The sun is setting at 4:30, and I am indoors so much more this time of year. There’s a sweetness to this, life feels very small and contained. Not in a rigid way, but in a way of gentleness, of tending hearth and home. Both on the physical plane, and on the inner plane, the realm of soul. This is a time of turning inward, looking into the dark places inside myself, making peace, and making space for new blossoming to come when the time is right.
I’m acutely aware of how busy my life is, how often I am pushing and striving, how I fill my time with social visits, work, even the garden which takes so much care. Seems I always have something I “must do.” I’m choosing to set that down for a while, choosing to get still, and small, and quiet. My perception of the demands of the world will always be there, there will always be something I must do, and I am the only one who can relieve myself of that burden. And I’m not saying that’s an easy thing! These patterns are so ingrained that creating pockets of stillness feels challenging, creates unease in my belly, and I even feel fear arise.

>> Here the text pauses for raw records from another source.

Calculated properties

With HSE06, we obtain for MgMnTi₂O₆ (R3) a maximum atomic magnetic moment μ_max of 4.16 μB, a μ0M of 0.00 T and a min(E_non-FM) − EFM of -3 meV per magnetic atom.

With r2SCAN, we obtain for δ-titanium hydride (Fm3̄m) (remark: the magnetic order is undecided) a maximum atomic magnetic moment μ_max of 0.14 μB, a μ0M of 0.12 T, an unsigned degree of spin polarisation at EF of 11 % and a min(E_non-FM) − EFM of 2.1 meV per magnetic atom.

With r2SCAN, we obtain for Sc₃CoSb₂ (Pnma) a maximum atomic magnetic moment μ_max of 0.72 μB, a μ0M of 0.00 T, an unsigned degree of spin polarisation at EF of 0.00 % and a min(E_non-FM) − EFM of -6 meV per magnetic atom.

With r²SCAN+U, we obtain for Er₂NpO₆ (P4₂/mnm) (remark: 4f moments left out; the magnetic order is undecided) a maximum atomic magnetic moment μ_max of 1.06 μB, a μ0M of 0.00 T and a min(E_non-FM) − EFM of 0.0 meV per magnetic atom.

Calculations on Cu16Hg7ReSi8Te24S8 (Cm) with r2SCAN (remark: the magnetic order is undecided) yield a maximum atomic magnetic moment μ_max of 1.35 μB, a μ0M of 0.00 T, an unsigned degree of spin polarisation at EF of 0.00 % and a min(E_non-FM) − EFM of -4 meV per magnetic atom.

Calculations on GdRu₄Sn₄Sb₂ (I4̄2m) with r2SCAN (remark: the magnetic order is undecided) yield a maximum atomic magnetic moment μ_max of 7.07 μB, a μ0M of 0.00 T, an unsigned degree of spin polarisation at EF of 0.00 % and a min(E_non-FM) − EFM of -1 meV per magnetic atom.

Calculations on Sr₂₄TaW₇O₄₈ (P1̄) with r²SCANh (remark: the magnetic order is undecided) yield a maximum atomic magnetic moment μ_max of 0.24 μB and a μ0M of 0.01 T.

With r²SCAN+rVV10, we obtain for V₅Mo₄Al (P4/mmm) a maximum atomic magnetic moment μ_max of 0.78 μB, a μ0M of 0.00 T, an unsigned degree of spin polarisation at EF of 0.00 % and a min(E_non-FM) − EFM of -10 meV per magnetic atom.

With r²SCAN+rVV10, we obtain for PaMnSi₂ (Pnma) a maximum atomic magnetic moment μ_max of 2.55 μB, a μ0M of 0.00 T, an unsigned degree of spin polarisation at EF of 0.00 % and a min(E_non-FM) − EFM of -20 meV per magnetic atom.

Calculations on ZrPdAl (Amm2) with r2SCAN yield a maximum atomic magnetic moment μ_max of 0.52 μB, a μ0M of 0.16 T, an unsigned degree of spin polarisation at EF of 7 % and a min(E_non-FM) − EFM of 5 meV per magnetic atom.

With r2SCAN, we obtain for Mg₂Co₃Si (P6₃/mmc) a maximum atomic magnetic moment μ_max of 1.64 μB, a μ0M of 0.00 T, an unsigned degree of spin polarisation at EF of 0.00 % and a min(E_non-FM) − EFM of -18 meV per magnetic atom.

Calculations on Ba₄Cu₂Sc₂O₉ (Fmmm) with r2SCAN yield a maximum atomic magnetic moment μ_max of 0.23 μB, a μ0M of 0.00 T and a min(E_non-FM) − EFM of -4 meV per magnetic atom.

Calculations on Cs₂Ni(NO₃)₄ (P1̄) with r²SCAN+rVV10 (remark: the magnetic order is undecided) yield a maximum atomic magnetic moment μ_max of 1.63 μB, a μ0M of 0.08 T and a min(E_non-FM) − EFM of 0.0 meV per magnetic atom.

Calculations on Sr3LaV3O10 (P4/mmm) with r2SCAN (remark: the magnetic order is undecided) yield a maximum atomic magnetic moment μ_max of 1.19 μB, a μ0M of 0.05 T, an unsigned degree of spin polarisation at EF of 19 % and a min(E_non-FM) − EFM of -16 meV per magnetic atom.

With r²SCAN+rVV10, we obtain for Mn3FeS6 (R-3) a maximum atomic magnetic moment μ_max of 3.79 μB, a μ0M of 0.47 T, an unsigned degree of spin polarisation at EF of 100 % and a min(E_non-FM) − EFM of -150 meV per magnetic atom.

Calculations on Cu5Cr2O10 (P-1) with r²SCAN+U+rVV10 yield a maximum atomic magnetic moment μ_max of 0.68 μB, a μ0M of 0.00 T and a min(E_non-FM) − EFM of -76 meV per magnetic atom.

I look back over the years of my adulthood and I think I’ve missed many opportunities to take winter deeply in. This time of year gives us a chance to slow down, but we have to be willing to take that chance, to set things down, to choose to embrace the fertile darkness and the inner time. I know this, and I feel it to be so true, but I tend to get stuck filling long dark evenings with television or scrolling on the Internet. But there is an opportunity here to deepen into my own heart, to make beauty with my hands, and to have more time where I’m doing absolutely nothing. But I have to choose this. I have to be the one to put down the remote, or maybe even unplug the television for a while. To bridge the moments of uncomfortable stillness and trust this intuition that stillness and quiet are so necessary.

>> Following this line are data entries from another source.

With vdW-DF2, we obtain for the (110) facet of Lu2Ge2O7 in C2/m (film thickness 16.1 Å) an E_vac − E_VBM of 7.0 eV.
With DFT (PBEsol), we obtain for a silicon atom occupying an oxygen lattice site (Si_O) in rutile VO2 (Si doping level: 6.25%) (remark: doubtful: the cell's symmetry or starting geometry may have kept it from a lower structure) a unit cell dimension a of 4.605 Å, a unit-cell edge length c of 2.847 Å, a mean dopant–neighbour distance over the 3 closest atoms of 2.425 Å and a ΔV/V (per-atom volumes) of 4.416 %.
Calculations on Ga2RuCa in R-3m with HSEsol yield a N(E) within ~0.4 eV of E_F of 0.385 states/eV per atom.
Calculations on a chlorine atom occupying an oxygen lattice site (ClO) (next to 3 Ir) in Ir3MoO8 in R-3 (site fraction 1/16) with DFT (PBEsol) yield a N(E) within ~0.4 eV of E_F of 0.371 states/eV per atom.
With DFT (PBEsol), we obtain for Zn substituting for Cu in Pd6CuAs in C2/m (1 in 4) a ΔE_sub of -0.7 eV.
Calculations on a strontium atom occupying a lanthanum lattice site (SrLa) (6-fold site) in AlPt9La3B2 in P-3m1 (site fraction 1/6) with r2SCAN meta-GGA yield a unit cell dimension a of 5.837 Å, a unit-cell edge length c of 9.197 Å and a ΔV/V (per-atom volumes) of -0.083 %.
Calculations on an arsenic atom occupying a sulfur lattice site (AsS) in Zn4O3S in I-42m (site fraction 1/4) with r2SCAN meta-GGA (remark: doubtful) yield a total spin moment per cell of 0.333 μB and a largest atomic spin magnetic moment of 0.099 μB.
Calculations on SrLaCuTe3 in P21/m with r²SCAN+D3(BJ)-ATM (remark: doubtful) yield a hole effective mass m_h* harmonically averaged over directions of 0.754 m0.
Calculations on a neutral platinum-on-magnesium antisite defect (PtMg) in Pt2WMg in P4/mmm (32-atom supercell, referenced to the pure elements) with HSE06 hybrid DFT (remark: doubtful: it includes the strain energy of another functional's geometry) yield a defect formation energy of 0.0 eV.
Calculations on GaHf2N in R-3m with r2SCAN meta-GGA yield a N(E) within ~0.4 eV of E_F of 0.330 states/eV per atom.
Calculations on AlHf4C3 in P63/mmc with rev-vdW-DF2 yield a N(E) within ~0.4 eV of E_F of 0.212 states/eV per atom.
With r2SCAN meta-GGA, we obtain for the (101) facet of VRb2F2Br4 in I4/mmm (film thickness 11.6 Å) a largest atomic spin magnetic moment of 0.984 μB.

Just now there are two towhees on the ground outside my window, their tails held high, they bow and dip, digging in the earth for some delightful morsel to eat, they lift their heads and look about,. make contact with their companion and go about their work. How right they are in the world, how totally themselves. How would it feel to have freedom like that? Freedom to eat, fly, and nest, but most of all freedom from the tyranny of the mind that tells me I always have something I must do. How can I break that cycle, and find deep peace and ease in my bones? A recalibration in my nervous system towards stillness? A true setting down of the puritanical work ethic that seems to thrum inside of me all the time pushing me ever forward or chastising me if I refuse to be pushed…. Damned if I do, damned if I don’t.

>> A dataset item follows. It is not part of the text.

DFT-r2SCAN run on RbHgBiBr6 (No. 149), (11-20) surface plane, 11.0 Å slab (remark: doubtful: the cells may differ in a second way, such as a distortion that only some of them made, so their differences needn't come from the stated change) finished: surface energy = 0.11 J/m2
HSE12s run on CaMg5Cu2 (No. 71) finished: density of electronic states g(E) within roughly 0.2 eV on either side of the Fermi level = 0.407 states/eV per atom
PBEsol+DMFT run on Ti3HfCN3 (No. 221) finished: maximum dynamically screened moment of a d shell in the paramagnetic state = 0.077 Bohr magnetons, highest instantaneous on-site magnetic moment of the d electrons = 1.456 Bohr magnetons
DFT-PBEsol run on ZnSi2O5 (No. 63), (0 0 1) surface plane, 14.6 Å slab finished: surface energy = 0.89 J/m2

As usual, I don’t have any solid answers, just more questions and more questions. Yet I do have a sense, a glimmering of possibility, a knowing that it could be another way. And I’m going to choose that, even if it’s unformed and not quite tangible yet. Even if it makes me uncomfortable as hell. Even if I forget, and fall off course, and beat myself up for it. I’m still going to try, I’m going to follow the thread of longing, for still and quiet dark winter nights.
The Christmas tree lights sparkle, I sit and look at this beautiful altar to the Christmas spirit and to light returning. I sip my tea and feel grateful for the safety of my home. The containment of my small world that feels so gentle. My tea is hot and creamy, spicy Chai with just a touch of sweetness. My body is cozy, wrapped in layers and warm slippers. Mac the cat sleeps on the cushion of the chair beside me, pouring out a sense of radiant contentment at the comfort of his body, nestled just so in the softness of the cushion.
It’s all so beautiful, this small and quiet life of mine. So far from the hustle and bustle, the fray of the years of active parenting. Now I only have myself to get ready for the day, and the evenings are luxuriously long. A fact both startling in its beauty, and arresting in fear. What do I do with my wild and precious life when I I’m the one who must make it what I long for it to be? Sovereignty, so beautiful and so terrifying.
For this day, for this season I am going to choose to let myself not know. I am going to choose to be in the liminal space between things. I am not young and I am not old. I am not rich and I am not poor. I am not certain and I am not lost. I am, slowly, so slowly, arriving. Arriving into what? I couldn’t tell you… But something is unfolding inside of me that is mysterious and magnificent. This life that I am weaving, I can’t quite see the warp and the weft forming together into tapestry yet, yet I sense and know that tapestry it will become if I stay the course. Maybe that’s what this winter is about. Maybe this is a winter of weaving, of pattern making, of allowing the colors of the thread to choose me rather than me choosing them. I trust the pattern. I trust the slow growing of cloth. I trust myself. And I trust the darkness.